[ 
https://issues.apache.org/jira/browse/OAK-5707?page=com.atlassian.jira.plugin.system.issuetabpanels:comment-tabpanel&focusedCommentId=15881832#comment-15881832
 ] 

Vikas Saurabh edited comment on OAK-5707 at 2/24/17 2:57 AM:
-------------------------------------------------------------

In the spirit of laziness and rationalizing that I need to this before planning 
how to document: attaching [^OAK-5707.patch] which should have been a main 
class but test cases just have better utility methods - so, it's a test. 

It'd print 3 type of definitions and how the data is stored in the index. 
Current output is at \[0]. Index dump is of the form:
{noformat}
<fieldName1>
  <term1> => [<list of paths>]
  <term2> => [<list of paths>]
  ...
<fieldName2>
  ....
....

Task to complete:
According to the comment on OAK-5707, what is the name of the attached patch file?

Information given:
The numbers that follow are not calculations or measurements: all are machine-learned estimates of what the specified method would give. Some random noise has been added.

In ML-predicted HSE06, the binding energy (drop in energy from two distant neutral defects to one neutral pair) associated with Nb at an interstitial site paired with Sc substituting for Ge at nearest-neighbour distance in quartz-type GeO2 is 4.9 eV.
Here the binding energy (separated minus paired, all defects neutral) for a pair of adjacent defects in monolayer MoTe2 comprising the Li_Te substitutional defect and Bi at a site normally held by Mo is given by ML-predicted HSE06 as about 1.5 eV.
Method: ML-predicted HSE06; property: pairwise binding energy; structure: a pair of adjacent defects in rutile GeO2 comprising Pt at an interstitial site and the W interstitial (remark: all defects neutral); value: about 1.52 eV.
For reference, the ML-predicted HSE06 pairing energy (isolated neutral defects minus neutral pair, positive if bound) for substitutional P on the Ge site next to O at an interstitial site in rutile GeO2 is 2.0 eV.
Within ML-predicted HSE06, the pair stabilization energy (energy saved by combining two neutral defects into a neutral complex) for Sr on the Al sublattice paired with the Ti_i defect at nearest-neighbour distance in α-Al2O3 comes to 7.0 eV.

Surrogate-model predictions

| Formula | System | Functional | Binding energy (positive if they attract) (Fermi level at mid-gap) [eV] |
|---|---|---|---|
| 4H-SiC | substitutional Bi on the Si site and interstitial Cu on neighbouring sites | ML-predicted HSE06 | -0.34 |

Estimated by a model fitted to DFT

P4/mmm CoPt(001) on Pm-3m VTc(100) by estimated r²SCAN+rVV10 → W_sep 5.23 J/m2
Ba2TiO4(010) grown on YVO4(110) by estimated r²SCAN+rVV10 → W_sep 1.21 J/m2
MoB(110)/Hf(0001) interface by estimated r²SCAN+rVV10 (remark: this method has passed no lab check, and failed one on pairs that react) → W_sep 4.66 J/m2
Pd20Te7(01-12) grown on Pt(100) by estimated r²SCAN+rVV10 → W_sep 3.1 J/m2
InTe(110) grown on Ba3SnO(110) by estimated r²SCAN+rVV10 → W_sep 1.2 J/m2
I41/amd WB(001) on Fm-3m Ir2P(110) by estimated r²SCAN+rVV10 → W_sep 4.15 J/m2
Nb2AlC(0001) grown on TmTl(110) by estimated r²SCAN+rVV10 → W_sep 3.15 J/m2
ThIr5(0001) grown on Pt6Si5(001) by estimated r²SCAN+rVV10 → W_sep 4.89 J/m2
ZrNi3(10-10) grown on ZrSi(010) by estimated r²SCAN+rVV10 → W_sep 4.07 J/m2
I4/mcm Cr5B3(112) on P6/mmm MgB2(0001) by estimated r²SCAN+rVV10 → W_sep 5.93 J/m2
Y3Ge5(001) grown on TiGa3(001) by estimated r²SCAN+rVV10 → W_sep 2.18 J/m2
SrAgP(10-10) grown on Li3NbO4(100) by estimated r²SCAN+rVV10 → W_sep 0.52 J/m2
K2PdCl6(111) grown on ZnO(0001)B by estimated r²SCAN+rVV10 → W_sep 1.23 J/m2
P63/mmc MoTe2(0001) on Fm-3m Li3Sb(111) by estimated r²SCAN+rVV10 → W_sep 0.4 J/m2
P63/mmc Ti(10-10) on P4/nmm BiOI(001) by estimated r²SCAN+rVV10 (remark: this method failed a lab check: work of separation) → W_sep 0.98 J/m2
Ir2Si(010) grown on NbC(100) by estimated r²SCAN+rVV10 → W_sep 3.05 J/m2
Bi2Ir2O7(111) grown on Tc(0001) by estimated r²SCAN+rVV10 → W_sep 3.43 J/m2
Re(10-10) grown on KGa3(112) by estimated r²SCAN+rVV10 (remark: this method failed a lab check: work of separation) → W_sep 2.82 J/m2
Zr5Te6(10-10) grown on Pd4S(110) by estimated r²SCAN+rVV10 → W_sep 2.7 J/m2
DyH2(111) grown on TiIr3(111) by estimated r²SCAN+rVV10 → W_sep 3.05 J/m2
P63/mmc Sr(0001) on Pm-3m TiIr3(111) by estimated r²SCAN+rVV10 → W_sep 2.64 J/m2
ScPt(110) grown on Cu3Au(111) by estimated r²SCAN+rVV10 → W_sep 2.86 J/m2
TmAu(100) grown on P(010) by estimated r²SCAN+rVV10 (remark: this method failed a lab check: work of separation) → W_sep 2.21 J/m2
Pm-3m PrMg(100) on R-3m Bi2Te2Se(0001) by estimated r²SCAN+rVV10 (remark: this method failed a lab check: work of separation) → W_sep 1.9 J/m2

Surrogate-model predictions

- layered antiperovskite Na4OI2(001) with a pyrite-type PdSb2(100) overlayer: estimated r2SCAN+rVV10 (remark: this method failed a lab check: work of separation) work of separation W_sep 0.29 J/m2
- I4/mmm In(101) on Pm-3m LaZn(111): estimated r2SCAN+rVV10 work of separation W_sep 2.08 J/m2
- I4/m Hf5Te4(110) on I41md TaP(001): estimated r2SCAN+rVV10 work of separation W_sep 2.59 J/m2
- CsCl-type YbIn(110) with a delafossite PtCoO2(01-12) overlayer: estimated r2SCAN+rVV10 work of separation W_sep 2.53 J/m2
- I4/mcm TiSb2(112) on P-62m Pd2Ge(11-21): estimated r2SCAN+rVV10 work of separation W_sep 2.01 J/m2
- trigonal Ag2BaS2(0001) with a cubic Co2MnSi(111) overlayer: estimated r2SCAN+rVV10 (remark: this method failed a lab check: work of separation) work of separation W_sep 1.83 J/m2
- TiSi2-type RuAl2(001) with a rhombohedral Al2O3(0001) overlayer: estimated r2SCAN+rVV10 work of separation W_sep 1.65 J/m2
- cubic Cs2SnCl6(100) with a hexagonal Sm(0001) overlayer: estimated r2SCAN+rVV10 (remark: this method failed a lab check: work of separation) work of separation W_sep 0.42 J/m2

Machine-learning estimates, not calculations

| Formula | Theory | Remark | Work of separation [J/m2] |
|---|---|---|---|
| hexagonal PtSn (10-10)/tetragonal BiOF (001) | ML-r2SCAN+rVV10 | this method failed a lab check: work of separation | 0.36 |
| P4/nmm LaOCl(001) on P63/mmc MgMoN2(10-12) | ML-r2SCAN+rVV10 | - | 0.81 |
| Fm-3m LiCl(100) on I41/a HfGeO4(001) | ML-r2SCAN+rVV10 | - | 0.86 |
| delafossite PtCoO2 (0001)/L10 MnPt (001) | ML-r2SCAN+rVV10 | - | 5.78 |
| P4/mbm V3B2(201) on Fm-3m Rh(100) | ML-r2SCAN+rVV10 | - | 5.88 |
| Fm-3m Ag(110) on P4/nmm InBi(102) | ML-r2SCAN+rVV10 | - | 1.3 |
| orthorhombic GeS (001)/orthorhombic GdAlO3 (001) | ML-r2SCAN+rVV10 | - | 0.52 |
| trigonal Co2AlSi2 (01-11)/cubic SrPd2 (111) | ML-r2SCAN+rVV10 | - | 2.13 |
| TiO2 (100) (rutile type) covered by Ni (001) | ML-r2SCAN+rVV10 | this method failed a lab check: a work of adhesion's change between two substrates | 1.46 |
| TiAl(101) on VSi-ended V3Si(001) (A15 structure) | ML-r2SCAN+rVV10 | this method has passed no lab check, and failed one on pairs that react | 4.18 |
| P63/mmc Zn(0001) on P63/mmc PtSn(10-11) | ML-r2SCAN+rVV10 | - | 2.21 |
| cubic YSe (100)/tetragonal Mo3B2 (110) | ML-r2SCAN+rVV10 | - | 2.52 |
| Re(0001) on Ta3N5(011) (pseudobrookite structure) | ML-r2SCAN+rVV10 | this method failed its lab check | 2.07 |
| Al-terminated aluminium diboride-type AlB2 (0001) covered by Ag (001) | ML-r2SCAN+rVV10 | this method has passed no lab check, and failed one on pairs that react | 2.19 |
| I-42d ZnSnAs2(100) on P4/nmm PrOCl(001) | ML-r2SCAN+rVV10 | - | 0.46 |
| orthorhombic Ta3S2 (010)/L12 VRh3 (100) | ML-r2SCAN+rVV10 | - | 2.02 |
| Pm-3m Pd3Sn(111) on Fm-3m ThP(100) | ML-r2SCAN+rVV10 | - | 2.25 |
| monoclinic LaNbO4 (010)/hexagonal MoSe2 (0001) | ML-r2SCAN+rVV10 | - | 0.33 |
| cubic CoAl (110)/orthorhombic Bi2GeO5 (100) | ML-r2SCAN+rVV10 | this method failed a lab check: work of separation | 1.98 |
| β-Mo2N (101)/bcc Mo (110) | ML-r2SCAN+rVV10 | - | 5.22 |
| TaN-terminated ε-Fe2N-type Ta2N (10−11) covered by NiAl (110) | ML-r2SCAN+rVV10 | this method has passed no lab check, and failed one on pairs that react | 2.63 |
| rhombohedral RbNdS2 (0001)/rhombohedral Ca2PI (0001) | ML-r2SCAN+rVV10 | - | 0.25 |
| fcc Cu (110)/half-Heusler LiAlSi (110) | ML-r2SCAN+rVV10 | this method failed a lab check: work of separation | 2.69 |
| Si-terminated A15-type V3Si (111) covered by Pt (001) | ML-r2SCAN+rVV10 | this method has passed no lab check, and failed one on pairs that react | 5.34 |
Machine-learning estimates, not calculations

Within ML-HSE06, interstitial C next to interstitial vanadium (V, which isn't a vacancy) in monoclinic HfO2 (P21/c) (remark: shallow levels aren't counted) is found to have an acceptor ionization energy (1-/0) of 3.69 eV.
==
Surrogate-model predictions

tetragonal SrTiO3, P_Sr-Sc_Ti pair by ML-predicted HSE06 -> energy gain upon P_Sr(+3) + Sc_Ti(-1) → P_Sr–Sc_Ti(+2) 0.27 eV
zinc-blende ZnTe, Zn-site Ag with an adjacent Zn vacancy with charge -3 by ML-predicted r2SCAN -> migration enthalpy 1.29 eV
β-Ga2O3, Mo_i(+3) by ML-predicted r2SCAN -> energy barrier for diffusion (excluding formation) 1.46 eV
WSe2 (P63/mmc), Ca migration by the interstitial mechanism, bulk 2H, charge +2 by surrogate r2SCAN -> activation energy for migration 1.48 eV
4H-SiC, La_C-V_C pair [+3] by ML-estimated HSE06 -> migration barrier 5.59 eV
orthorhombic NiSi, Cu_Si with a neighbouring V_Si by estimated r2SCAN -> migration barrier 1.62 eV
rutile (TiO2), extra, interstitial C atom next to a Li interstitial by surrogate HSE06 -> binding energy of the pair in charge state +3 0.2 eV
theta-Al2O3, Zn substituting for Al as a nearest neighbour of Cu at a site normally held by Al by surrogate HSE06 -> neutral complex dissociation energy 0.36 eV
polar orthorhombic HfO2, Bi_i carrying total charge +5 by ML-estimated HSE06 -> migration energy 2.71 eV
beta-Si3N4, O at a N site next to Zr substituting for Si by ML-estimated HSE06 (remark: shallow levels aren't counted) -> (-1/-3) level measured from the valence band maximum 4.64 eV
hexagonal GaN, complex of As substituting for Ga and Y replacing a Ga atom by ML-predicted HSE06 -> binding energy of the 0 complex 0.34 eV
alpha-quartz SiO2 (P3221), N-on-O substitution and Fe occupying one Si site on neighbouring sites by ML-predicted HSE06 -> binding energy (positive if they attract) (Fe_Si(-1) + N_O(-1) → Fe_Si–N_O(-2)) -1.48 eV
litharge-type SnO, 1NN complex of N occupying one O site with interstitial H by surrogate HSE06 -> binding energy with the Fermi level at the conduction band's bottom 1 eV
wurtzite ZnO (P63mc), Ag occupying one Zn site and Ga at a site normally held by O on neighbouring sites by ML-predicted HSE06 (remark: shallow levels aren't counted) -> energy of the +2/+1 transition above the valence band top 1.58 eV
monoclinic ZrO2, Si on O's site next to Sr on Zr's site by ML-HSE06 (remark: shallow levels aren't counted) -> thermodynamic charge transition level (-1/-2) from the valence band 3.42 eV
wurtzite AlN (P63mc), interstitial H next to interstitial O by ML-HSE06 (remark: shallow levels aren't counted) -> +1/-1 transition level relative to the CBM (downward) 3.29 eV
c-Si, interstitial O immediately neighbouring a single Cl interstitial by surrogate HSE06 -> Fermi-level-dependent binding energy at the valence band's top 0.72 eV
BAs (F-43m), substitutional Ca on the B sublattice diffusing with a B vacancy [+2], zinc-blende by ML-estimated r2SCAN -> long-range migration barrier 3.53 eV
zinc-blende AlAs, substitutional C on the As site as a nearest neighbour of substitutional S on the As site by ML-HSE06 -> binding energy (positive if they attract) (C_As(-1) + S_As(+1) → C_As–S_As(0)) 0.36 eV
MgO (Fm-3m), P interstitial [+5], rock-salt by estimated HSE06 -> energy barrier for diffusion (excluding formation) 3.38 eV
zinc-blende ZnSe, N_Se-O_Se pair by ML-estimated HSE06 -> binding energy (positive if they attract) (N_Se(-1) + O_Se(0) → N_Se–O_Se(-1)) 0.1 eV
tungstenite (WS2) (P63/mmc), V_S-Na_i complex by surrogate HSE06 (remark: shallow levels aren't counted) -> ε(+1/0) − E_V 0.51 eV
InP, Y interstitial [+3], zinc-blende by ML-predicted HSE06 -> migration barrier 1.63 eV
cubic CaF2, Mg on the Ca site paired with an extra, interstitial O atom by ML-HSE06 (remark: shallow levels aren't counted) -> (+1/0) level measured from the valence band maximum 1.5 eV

The completed task:
OAK-5707.patch